Dan Downing
And by deliberate association, cross off The American Repertory Theatre.
At Michael’s suggestion, for Christmas I gave Linda tickets to see The Three Sisters, and so we pilgrimaged into definitely-not-our-old-Harvard Square Thursday evening.
We dined at The Harvest, and began feeling like interlopers in a wealthy-Cambridge-academia milieu that is not us. Good, but way overpriced, oysters, Caesar’s salad , and Tuna.
As we approached the ART, I prophetically said to Linda, “you know, hun, this may not be our scene”.
It wasn’t.
The theatre was small, our seats had a good view — but not the intimate feel-the-actors-sweat Mike experienced when he and Di saw Desire Under the Elm Tree (or something like that) earlier this year. The main thing is we had aisle seats (I can explain to anyone interested how I managed to trick the on-line box office into giving me those).

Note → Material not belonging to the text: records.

AlCuHf [#216] by PET-OMat-S (machine-learned potential) -> wavenumber of the lowest-lying optical phonon at the Brillouin zone centre (negative if imaginary) 203.7 cm^-1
Computed values

hexagonal TiO$_2$ (P6$_4$22, no. 181), (0001) plane strained biaxially by -3%; GFN1-xTB (tight binding); computed smallest valence-to-conduction band gap at the same k-point 3.213 eV [lab value: unstrained TiO2 (anatase, I41/amd): smallest direct gap = 3.98 eV (experiment quoted from earlier work)]
tetragonal Ir$_2$CaAs$_2$ (I4/mmm, no. 139); PET-OMat-S (machine-learned potential); mean atomic volume 19.5 Å³ per atom
Fe (Fm-3m); r²SCAN; total DOS at the Fermi energy 0.764 states/eV per atom; average Fermi velocity 4.651 10⁵ m/s; spin polarization ratio near the Fermi energy -65.77 %
rhombohedral Mg$_2$AsI (R3m, no. 160); PBE+D3(BJ) (remark: doubtful); average ε$_∞$ 6.228
monoclinic Co$_5$NaO$_3$F$_5$ (Cm, no. 8); SevenNet-0 (machine-learned potential) (remark: not the ground state); B$_0$ 77 GPa
hexagonal Rb$_4$PBr (P$\bar{6}$m2, no. 187), using the Rb$_4$PCl cell parameters; GGA-PBEsol (remark: doubtful: the gap is so narrow that the bands may be crossed or inverted); computed smallest valence-to-conduction band gap at the same k-point 0.321 eV
monoclinic Zn$_2$SnSeTe$_2$ (Cm, no. 8); r²SCAN; mass per unit volume 5.361 g/cc; mean nearest-neighbor separation 2.625 Å; unit-cell parameter a 15.78 Å; lattice constant b 4.311 Å; lattice constant c 10.70 Å; β (conventional cell) 96.74 °
monoclinic PtZrS$_4$ (P2/m, no. 10); LDA; computed band gap 0.47 eV
Ga3Al2InSb6 (Cm), -1.6% uniaxial strain along [100]; GGA-PBEsol; DOS within ~0.4 eV of E$_F$ 0.389 states/eV per atom
rhombohedral ordered GeS$_{0.5}$Se$_{0.5}$ (R$\bar{3}$m, no. 166); GGA-PBE; polycrystalline shear modulus in the Voigt-Reuss-Hill approximation 46.03 GPa; polycrystalline Young's modulus (Hill) 110.2 GPa; elastic stiffness coefficient c$_{11}$ 118.2 GPa; elastic stiffness coefficient c$_{12}$ 25.51 GPa; elastic stiffness coefficient c$_{13}$ 38.64 GPa; elastic stiffness coefficient c$_{33}$ 103.6 GPa
orthorhombic Mo$_2$ReNbSe$_8$ (Imm2, no. 44); r²SCAN; direction-averaged hole mass m$_h$ (harmonic mean) 0.863 mₑ
CuAu-ordered InGaP2 (P-4m2); GGA-PBEsol; computed smallest valence-to-conduction band gap at the same k-point 0.905 eV [lab value: InGaP2 (alloy, F-43m): band gap = 1.9 eV (295 K)]
Eu2Fe12As4P3 (P-6); PBE+U; unit-cell parameter a 9.465 Å; lattice constant c 3.681 Å
monoclinic PbZr$_2$Si$_3$ (C2/m, no. 12); GGA-PBE; DOS within ~0.4 eV of E$_F$ 0.337 states/eV per atom
tetragonal CdTlAg$_4$La$_2$ (P4/mmm, no. 123), strained +3.6% in shear between [001] and [110]; r²SCAN; DOS within ~0.2 eV of E$_F$ 0.639 states/eV per atom; E$_{strain}$ 1.388 meV/atom; τ$_{shear}$ 0.468 GPa
hexagonal MnKBO$_3$ (P6$_3$/mmc, no. 194); r²SCAN; magnetic moment per atom 0.00 μ_B/atom
orthorhombic Cu$_2$Mg$_2$SiGeO$_8$ (Imm2, no. 44); GGA-PBEsol; mean atomic volume 9.8 Å³ per atom
rhombohedral Sn$_3$Hf$_2$O$_{10}$ (R$\bar{3}$m, no. 166); RPBE; direction-averaged hole mass m$_h$ (harmonic mean) 1.610 mₑ
AlB2N2P (P3m1); MACE-MPA-0 (machine-learned potential) (remark: without LO-TO splitting); highest phonon wavenumber at q = 0 (without LO–TO splitting) 995 cm^-1
Ta2O5 (Cmmm), +3% uniaxial strain along [001], other dimensions held; RPBE; E$_{strain}$ 24.45 meV/atom; σ (uniaxial, tension positive) 17.60 GPa
VSn3S6Se2 (P2/m), -0.8% biaxial strain in the (001) plane; LDA; DOS within ~0.4 eV of E$_F$ 0.357 states/eV per atom; spin polarization ratio near the Fermi energy 40.37 %; largest single-site spin moment (m$_{max}$) 0.819 μ_B
tetragonal Ti$_2$SrCaO$_6$ (P4/mmm, no. 123), external pressure of 3 GPa; r²SCAN; volume change -1.507 %
cubic ordered ZnTe$_{0.75}$S$_{0.25}$ (P$\bar{4}$3m, no. 215), (001) plane strained biaxially by -2.4%; GGA-PBEsol (remark: doubtful); static k value 11.2
CaH2O2, sheet; r²SCAN; conduction-band effective mass 0.76 mₑ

Calculated properties

According to DFT-r2SCAN, NiZn (space group P-6m2) (remark: doubtful) has an average v_F of 4.522 10⁵ m/s. According to PBE+D3(BJ), ordered MoSSe0.75Te0.25 (space group P3m1, #156) ((0001) biaxial strain, ε = +0.75%) has a mean atomic volume of 19.1 A^3/atom. According to PBE+D3(BJ), Zn2BiBr (space group P3m1, #156) has an electronic density of states near the Fermi level (within about 0.2 eV) of 0.180 states/eV per atom and an average v_F of 4.234 10⁵ m/s. At the optB88-vdW level, elemental silver (at a pressure of 6 GPa) shows an electronic density of states near the Fermi level (within about 0.2 eV) of 0.264 states/eV per atom and an average v_F of 14.36 10⁵ m/s. At the SevenNet-0 (machine-learned potential) level, Sr2HfSnO6 (space group P4/mmm, #123) shows an E_f of -2.82 eV per atom. According to PW91, ordered LiTa0.5Nb0.5O3 (space group R-3, #148) has a directional harmonic mean hole mass ⟨1/m_h*⟩⁻¹ of 1.727 m_e. According to GFN1-xTB (tight binding), GeSi2N4 (space group R3m, #160) (uniaxial [1-100] strain of +2.4%) has a total energy per atom referenced to zero strain of 6.661 meV/atom and a uniaxial stress (tension positive) of 9.253 GPa. According to DFT (LDA), ordered Sn0.5Ge0.25Si0.25 (space group P3m1, #156) (remark: without LO-TO splitting) has a top zone-centre optical mode of 348 cm-1. At the DFT-PBE level, ordered TiNb0.5Ta0.5Si2 (space group Pmmm, #47) ((010) biaxial strain, ε = -0.8%) shows a total energy per atom referenced to zero strain of 2.510 meV/atom and an average in-plane normal stress (+ tensile, − compressive) of -3.014 GPa. At the DFT-r2SCAN level, BaSe (space group Fm-3m) (on the lattice of BaS) shows a mean nearest-neighbor separation of 3.211 angstrom and a mean Se-site bond distance (CN = 6) of 3.211 angstrom. According to revPBE, 4H-zinc sulphide (space group P6_3mc, #186) ((0001) biaxial strain, ε = -0.8%) has a calculated E_g (direct) of 2.168 eV. In the lab, unstrained ZnS (4H, P63mc) shows a band gap of 3.85 eV. According to DFT-PBE, SiZrCN (space group P4/mmm, #123) has an E_f of -0.35 eV per atom. At the PET-MAD-S 1.6 (machine-learned potential) level, a 2D form of ordered HfS0.75Te0.75Se0.5 (biaxial in-plane strain ε = -1%) shows a total energy per atom referenced to zero strain of 1.926 meV/atom and an average in-plane stress (tensile positive) of -0.757 N/m. According to DFT-PBE, NbMo (space group Imma) has a mean atomic volume of 16.8 A^3/atom. At the DFT-HSE06 level, Sc2GeSiO7 (space group Cm) shows a calculated band gap E_g of 6.37 eV. At the DFT-PBE level, Ni4B3 (space group C2/c, #15) ((001) biaxial strain, ε = +2%) shows an electronic density of states near the Fermi level (within about 0.4 eV) of 0.435 states/eV per atom, a total energy per atom referenced to zero strain of 8.712 meV/atom and an average in-plane normal stress (+ tensile, − compressive) of 7.555 GPa. At the MACE-MPA-0 (machine-learned potential) level, Li4SnO4 (space group P-1) (remark: without LO-TO splitting) shows a top zone-centre optical mode of 648 cm-1. At the DFT-PBEsol level, Sr2ZrPbO6 (space group Amm2, #38) (in the unit cell of Sr2ZrTiO6) shows a mean nearest-neighbor separation of 2.133 angstrom and a mean Pb-site bond distance (CN = 4) of 2.032 angstrom. According to PET-OMat-S (machine-learned potential), CaPd2P2 (space group I4/mmm, #139) (under biaxial strain of +3% in the (001) plane, other dimensions fixed) (remark: without LO-TO splitting) has a top zone-centre optical mode of 373 cm-1. According to DFT-PBEsol, SnWO5 (space group I4mm) (at 6 GPa) has a mean atomic volume of 17.7 A^3/atom. At the DFT-PBEsol level, scandium aluminate (space group C2/m, #12) ((001) biaxial strain, ε = +3%) shows an a of 12.97 angstrom, a lattice parameter b of 3.210 angstrom, a cell parameter along the c axis of 5.756 angstrom, a ρ of 3.403 g/cc, a mean nearest-neighbor separation of 1.842 angstrom and a shortest center-to-vertex distance in the Sc coordination polyhedron of 2.044 angstrom. Measurements on unstrained ScAlO3 (perovskite, Pnma) find a density of 4.28 g/cm³. According to PET-OMAD-S (machine-learned potential), Ga3P2As (space group P-4m2) (+2.25% uniaxial strain along [100], other dimensions held) has a total energy per atom referenced to zero strain of 4.442 meV/atom and a uniaxial stress (tension positive) of 2.953 GPa. According to DFT-r2SCAN, sodium bromide (space group Fm-3m, #225) (in the unit cell of AgBr) has a calculated E_g (direct) of 5.269 eV. In the lab, unstrained NaBr (Fm-3m) shows a band gap of 7.1 eV. According to PBE+D4, NaBiO2 (space group C2/c, #15) (uniaxial [001] strain of -0.75%) has a directional harmonic mean hole mass ⟨1/m_h*⟩⁻¹ of 0.460 m_e, a total energy per atom referenced to zero strain of 0.331 meV/atom and a uniaxial stress (tension positive) of -0.897 GPa. At the PBE+D3(BJ) level, AlB7P8 (space group P-6m2, #187) (at a pressure of 6 GPa) shows an a of 6.530 angstrom, a cell parameter along the c axis of 6.123 angstrom, a ρ of 2.574 g/cc, a mean nearest-neighbor separation of 1.864 angstrom, a shortest center-to-vertex distance in the Al coordination polyhedron of 2.092 angstrom and a maximum first-shell bond length around aluminum of 2.092 angstrom. According to DFT-PBE, ordered LiZnP0.5As0.5 (space group R3m, #160) ((0001) biaxial strain, ε = +1.2%) has a total energy per atom referenced to zero strain of 1.801 meV/atom and an average in-plane normal stress (+ tensile, − compressive) of 1.578 GPa. According to DFT-PBE, ZrWMoC2 (space group R3m, #160) has an E_f of -0.20 eV per atom. At the PET-OMat-S (machine-learned potential) level, Hf5N5O2 (space group C2/m, #12) ((001) biaxial strain, ε = -1.6%) shows a mean atomic volume of 11.4 A^3/atom. At the DFT-PBE level, GeSi4C5 (space group R3m) shows an average electron effective mass of 0.38 m_e. According to DFT-r2SCAN, ordered Cs0.25Rb0.75Au (space group P4/mmm, #123) (ordered P4/mmm structure with 50% unlike-atom pairs) has an energy difference ΔE with respect to the Im-3m ordered configuration of -1.884 meV/atom. According to DFT-PBEsol, CdHgSeTe (space group Pmm2) (+3.6% shear strain between [001] and [010]) has a total energy per atom referenced to zero strain of 2.452 meV/atom and a σ_shear of 0.710 GPa. According to EAM (force field), W3Ag (space group P2/m) (-0.5% biaxial strain in the (001) plane) has a total energy per atom referenced to zero strain of 1.176 meV/atom and an average in-plane normal stress (+ tensile, − compressive) of -2.243 GPa.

The play was supposed to be about three unmarried sisters stuck in a provincial Russian town, yearning to go to Moscow, and finally being wooed by soldiers stationed in the local garrison.
Within 15 minutes I thought we’d mistakenly walked into Sartre’s No Exit, with the audience, rather that the actors, trapped in hell.
The action was glacial. What passed for dialog were meaningless utterance separated by 45-second pregnant pauses that were acoustically hard to hear. The characters had to have been insane.
“Delirious ennui”, the Globe said about the first act. We agreed. We up and left before the intermission, having given the drama more than enough time to unfold and explain itself, along with another couple.
On the walk back to the car, Linda and I mused about how many empty seats there would be after the intermission, versus how many would stick out the 3 ¬Ω hour production.
Definitely not our scene.
We learned later that Mark and Ginger saw this play in London and loved it. Go figure.